Over the last few weeks, I’ve been thinking a lot about President Obama’s first year in office. I don’t exactly believe that it was successful, but I definitely don’t believe it was a failure. So what exactly was it? It was Star Wars: Episode I – The Phantom Menace.

Before you fly off the handle and start screaming, “That movie sucked!” hear me out. Yes, The Phantom Menace suffered from many weaknesses: poor direction, bad script, annoying characters, and too much reliance on special effects. However, the movie did have some great qualities, including a truly bad ass villain and Padme Amidala, the hottest royalty in the galaxy. And The Phantom Menace did move the Star Wars story forward filling in much-needed details like who Vader’s father was (no one) and how Obi-Wan Kenobi became Anakin’s teacher.

So too was Obama’s first year in office filled with a bad-ass villain (the health insurance industry), and the filling in of much needed details (Afghanistan, torture and finance reform). But like The Phantom Menace, Obama’s first year was also filled with a poor script (what was his overriding message?), poor direction (Mr. Emanuel, everyone can’t be pleased by every piece of legislation in D.C.), and some truly annoying characters (Joe Lieberman even LOOKS like Jar Jar Binks!).

In The Phantom Menace, Lucas put too much emphasis on Tatooine and podracing. In year one, Obama put too much emphasis on health care reform.

In The Phantom Menace, too much of the script relied on the poor acting of Jake Lloyd (Young Anakin) and the awful accent of Viceroy Gunray. Just like in year one, Obama placed too much of the decision-making power in the hands of morons like House Leader Nancy Pelosi and Senate Majority Leader Harry Reid.

In The Phantom Menace, Lucas placed too much emphasis on pleasing children. And in year one, Obama placed too much emphasis on pleasing everybody.

Of course there are those who hated Star Wars to begin with and, predictably, hated The Phantom Menace. This is just like the Republicans and Tea Baggers (my preferred term for those right-wing nut jobs) who would have hated Obama even if he ended all social programs, made public schooling illegal, and allowed Wall Street to do whatever it wanted.

§ **Exercise goal**
According to the passage comparing Obama's first year to The Phantom Menace, what serves as the villain of Obama's first year in office?

§ **Records**

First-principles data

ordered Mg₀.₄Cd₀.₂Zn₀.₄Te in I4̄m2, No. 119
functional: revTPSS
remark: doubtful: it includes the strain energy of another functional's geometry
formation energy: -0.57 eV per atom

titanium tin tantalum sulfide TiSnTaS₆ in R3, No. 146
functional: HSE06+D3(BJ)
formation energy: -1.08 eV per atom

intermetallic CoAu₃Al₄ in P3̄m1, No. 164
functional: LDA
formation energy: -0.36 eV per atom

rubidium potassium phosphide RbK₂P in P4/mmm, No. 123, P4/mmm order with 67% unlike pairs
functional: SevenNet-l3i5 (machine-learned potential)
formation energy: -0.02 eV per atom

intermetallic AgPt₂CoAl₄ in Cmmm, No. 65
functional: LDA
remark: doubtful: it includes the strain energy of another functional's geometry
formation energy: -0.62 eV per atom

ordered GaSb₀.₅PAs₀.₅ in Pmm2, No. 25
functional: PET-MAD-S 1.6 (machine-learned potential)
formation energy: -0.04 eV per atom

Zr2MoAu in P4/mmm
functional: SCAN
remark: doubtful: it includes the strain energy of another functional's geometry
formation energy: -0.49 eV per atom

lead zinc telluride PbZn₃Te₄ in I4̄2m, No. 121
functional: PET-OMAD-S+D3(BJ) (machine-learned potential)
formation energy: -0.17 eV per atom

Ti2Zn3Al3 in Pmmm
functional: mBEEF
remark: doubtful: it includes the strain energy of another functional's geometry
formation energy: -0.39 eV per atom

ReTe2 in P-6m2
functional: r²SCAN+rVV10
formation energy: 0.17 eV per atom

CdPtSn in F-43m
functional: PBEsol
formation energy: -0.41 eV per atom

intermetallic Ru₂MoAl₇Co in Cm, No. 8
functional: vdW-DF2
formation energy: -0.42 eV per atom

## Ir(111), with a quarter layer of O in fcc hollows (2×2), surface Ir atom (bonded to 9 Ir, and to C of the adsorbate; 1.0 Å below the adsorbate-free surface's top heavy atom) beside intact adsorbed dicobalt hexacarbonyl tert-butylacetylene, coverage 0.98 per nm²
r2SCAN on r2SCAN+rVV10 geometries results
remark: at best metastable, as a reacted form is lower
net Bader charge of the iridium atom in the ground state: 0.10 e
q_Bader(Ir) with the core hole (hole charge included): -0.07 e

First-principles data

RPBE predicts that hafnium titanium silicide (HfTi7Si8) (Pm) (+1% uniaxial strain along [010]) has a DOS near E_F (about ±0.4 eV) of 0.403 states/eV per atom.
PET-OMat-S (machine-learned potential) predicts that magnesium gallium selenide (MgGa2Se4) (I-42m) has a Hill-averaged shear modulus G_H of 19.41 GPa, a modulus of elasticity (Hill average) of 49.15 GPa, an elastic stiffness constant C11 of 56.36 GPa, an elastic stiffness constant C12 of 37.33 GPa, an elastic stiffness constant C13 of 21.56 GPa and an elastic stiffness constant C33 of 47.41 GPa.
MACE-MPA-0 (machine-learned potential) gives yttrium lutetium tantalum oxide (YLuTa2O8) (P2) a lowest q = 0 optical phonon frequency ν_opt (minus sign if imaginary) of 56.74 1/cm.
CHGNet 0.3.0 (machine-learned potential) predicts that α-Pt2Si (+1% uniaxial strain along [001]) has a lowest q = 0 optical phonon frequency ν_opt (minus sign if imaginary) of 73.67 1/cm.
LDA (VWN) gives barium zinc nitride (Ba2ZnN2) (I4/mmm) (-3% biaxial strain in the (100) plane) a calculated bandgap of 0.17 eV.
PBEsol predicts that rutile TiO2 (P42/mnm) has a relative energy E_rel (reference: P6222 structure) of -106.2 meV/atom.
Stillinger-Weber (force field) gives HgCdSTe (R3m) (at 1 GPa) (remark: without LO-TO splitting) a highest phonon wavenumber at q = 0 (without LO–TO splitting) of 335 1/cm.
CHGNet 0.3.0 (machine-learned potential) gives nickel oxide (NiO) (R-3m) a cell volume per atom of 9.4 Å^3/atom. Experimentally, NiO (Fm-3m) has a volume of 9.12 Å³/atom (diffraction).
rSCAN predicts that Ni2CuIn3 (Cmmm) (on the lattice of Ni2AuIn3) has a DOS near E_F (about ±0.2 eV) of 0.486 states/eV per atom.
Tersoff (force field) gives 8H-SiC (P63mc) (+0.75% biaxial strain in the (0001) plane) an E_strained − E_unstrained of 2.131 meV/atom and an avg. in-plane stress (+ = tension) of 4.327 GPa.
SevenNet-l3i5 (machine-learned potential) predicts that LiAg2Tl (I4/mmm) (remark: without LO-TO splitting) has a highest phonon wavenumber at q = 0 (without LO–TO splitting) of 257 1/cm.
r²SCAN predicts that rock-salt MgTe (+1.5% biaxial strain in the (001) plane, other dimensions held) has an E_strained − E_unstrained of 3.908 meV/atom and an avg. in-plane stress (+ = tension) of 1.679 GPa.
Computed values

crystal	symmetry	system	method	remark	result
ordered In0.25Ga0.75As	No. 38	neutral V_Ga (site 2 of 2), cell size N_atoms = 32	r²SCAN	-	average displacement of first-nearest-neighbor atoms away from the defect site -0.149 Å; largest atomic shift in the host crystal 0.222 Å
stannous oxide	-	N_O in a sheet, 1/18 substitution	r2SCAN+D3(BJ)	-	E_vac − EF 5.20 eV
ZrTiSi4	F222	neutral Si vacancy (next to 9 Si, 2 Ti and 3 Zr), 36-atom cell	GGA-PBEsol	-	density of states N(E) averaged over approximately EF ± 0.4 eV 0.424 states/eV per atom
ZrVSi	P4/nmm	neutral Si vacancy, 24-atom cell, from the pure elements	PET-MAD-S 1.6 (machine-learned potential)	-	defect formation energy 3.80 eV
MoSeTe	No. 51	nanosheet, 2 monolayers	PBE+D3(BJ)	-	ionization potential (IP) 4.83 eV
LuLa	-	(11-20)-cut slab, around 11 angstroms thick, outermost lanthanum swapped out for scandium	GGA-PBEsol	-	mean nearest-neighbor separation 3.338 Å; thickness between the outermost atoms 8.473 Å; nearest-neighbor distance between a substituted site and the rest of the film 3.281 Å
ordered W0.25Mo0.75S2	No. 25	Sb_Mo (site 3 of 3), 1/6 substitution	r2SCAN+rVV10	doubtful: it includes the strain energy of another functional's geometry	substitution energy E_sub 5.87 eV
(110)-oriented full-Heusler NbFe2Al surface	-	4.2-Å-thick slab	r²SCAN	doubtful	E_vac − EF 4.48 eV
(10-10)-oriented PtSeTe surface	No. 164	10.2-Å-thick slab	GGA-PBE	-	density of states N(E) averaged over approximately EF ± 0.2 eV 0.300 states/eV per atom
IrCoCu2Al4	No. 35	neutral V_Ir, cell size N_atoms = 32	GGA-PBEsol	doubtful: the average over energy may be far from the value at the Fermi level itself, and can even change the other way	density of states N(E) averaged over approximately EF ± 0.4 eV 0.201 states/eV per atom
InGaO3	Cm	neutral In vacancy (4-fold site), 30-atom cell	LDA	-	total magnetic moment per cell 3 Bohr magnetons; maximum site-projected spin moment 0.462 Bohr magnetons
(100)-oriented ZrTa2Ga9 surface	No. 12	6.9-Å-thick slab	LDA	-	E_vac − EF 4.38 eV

==

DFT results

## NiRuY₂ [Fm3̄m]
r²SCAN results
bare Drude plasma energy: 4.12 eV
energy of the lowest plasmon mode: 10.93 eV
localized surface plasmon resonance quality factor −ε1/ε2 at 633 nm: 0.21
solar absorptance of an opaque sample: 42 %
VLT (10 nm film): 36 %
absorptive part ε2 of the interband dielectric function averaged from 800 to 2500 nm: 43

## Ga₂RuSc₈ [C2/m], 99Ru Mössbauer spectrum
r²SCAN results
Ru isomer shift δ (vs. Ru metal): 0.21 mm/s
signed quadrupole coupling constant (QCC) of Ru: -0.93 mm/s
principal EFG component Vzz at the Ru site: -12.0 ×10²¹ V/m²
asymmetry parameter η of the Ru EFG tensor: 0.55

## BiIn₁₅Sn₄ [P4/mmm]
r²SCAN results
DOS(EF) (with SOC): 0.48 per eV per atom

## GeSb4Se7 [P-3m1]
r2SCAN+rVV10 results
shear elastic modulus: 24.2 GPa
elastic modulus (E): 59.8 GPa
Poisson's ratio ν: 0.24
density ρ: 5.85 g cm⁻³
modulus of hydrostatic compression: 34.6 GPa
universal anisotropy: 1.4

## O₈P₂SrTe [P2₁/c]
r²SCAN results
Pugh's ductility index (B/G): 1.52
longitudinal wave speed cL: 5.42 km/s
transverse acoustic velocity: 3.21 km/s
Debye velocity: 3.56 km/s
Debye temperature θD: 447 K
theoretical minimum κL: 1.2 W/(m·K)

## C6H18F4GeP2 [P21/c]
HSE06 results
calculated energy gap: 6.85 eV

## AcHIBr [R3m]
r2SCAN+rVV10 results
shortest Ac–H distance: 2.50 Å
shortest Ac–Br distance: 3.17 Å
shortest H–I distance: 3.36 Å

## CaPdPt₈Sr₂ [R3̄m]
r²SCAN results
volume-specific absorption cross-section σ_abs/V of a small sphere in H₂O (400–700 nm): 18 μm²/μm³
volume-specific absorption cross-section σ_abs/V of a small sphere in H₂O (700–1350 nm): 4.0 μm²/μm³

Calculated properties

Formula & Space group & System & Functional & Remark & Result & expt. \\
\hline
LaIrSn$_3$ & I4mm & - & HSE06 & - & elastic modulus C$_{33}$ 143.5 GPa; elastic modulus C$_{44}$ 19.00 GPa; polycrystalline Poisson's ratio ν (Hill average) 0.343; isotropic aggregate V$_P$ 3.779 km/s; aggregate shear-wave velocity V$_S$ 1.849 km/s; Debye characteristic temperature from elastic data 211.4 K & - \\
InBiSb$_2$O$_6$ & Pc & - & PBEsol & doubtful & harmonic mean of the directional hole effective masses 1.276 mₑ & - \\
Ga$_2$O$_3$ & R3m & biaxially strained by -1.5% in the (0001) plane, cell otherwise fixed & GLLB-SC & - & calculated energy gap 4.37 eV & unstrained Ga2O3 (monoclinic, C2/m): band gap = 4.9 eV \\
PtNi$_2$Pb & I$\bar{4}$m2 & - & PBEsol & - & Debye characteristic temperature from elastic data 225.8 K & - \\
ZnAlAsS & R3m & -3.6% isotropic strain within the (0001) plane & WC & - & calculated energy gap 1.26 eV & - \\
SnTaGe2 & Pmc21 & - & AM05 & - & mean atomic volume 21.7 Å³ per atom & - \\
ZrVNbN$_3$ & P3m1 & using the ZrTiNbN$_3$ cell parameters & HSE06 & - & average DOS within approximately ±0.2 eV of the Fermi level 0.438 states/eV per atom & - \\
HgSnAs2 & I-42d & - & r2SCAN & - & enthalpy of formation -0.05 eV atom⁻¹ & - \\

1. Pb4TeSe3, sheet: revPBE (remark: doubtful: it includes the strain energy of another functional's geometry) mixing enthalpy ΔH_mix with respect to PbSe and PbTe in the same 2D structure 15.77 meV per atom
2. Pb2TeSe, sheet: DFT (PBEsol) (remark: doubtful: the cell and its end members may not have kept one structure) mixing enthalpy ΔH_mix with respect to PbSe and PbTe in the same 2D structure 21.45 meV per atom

---

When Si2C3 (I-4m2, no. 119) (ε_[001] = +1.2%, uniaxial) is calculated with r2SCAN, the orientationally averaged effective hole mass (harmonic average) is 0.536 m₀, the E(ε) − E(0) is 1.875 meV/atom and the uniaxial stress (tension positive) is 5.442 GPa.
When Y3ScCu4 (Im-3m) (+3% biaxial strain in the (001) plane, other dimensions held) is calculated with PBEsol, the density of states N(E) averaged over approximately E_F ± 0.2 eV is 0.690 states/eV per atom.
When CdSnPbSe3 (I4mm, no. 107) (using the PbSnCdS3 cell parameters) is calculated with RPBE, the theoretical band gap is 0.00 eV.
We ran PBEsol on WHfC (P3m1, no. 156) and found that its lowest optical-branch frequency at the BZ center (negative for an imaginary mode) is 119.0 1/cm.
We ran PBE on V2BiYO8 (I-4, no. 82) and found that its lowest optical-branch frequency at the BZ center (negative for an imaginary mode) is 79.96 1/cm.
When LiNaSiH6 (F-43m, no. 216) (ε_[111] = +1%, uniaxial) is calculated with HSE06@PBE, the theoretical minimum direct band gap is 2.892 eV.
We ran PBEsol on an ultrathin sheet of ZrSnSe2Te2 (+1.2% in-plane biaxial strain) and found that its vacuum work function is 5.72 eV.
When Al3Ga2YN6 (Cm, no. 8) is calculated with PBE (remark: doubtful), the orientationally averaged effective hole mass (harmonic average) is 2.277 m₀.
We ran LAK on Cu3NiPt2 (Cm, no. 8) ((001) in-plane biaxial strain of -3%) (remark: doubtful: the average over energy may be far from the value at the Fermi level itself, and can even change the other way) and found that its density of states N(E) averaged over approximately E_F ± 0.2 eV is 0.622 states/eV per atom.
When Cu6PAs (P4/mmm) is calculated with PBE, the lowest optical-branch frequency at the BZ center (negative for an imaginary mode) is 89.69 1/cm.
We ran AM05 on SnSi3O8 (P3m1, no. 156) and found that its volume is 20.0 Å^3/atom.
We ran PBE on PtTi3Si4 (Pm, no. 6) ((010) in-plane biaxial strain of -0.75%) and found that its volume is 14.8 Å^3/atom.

§ **Response**
The health insurance industry.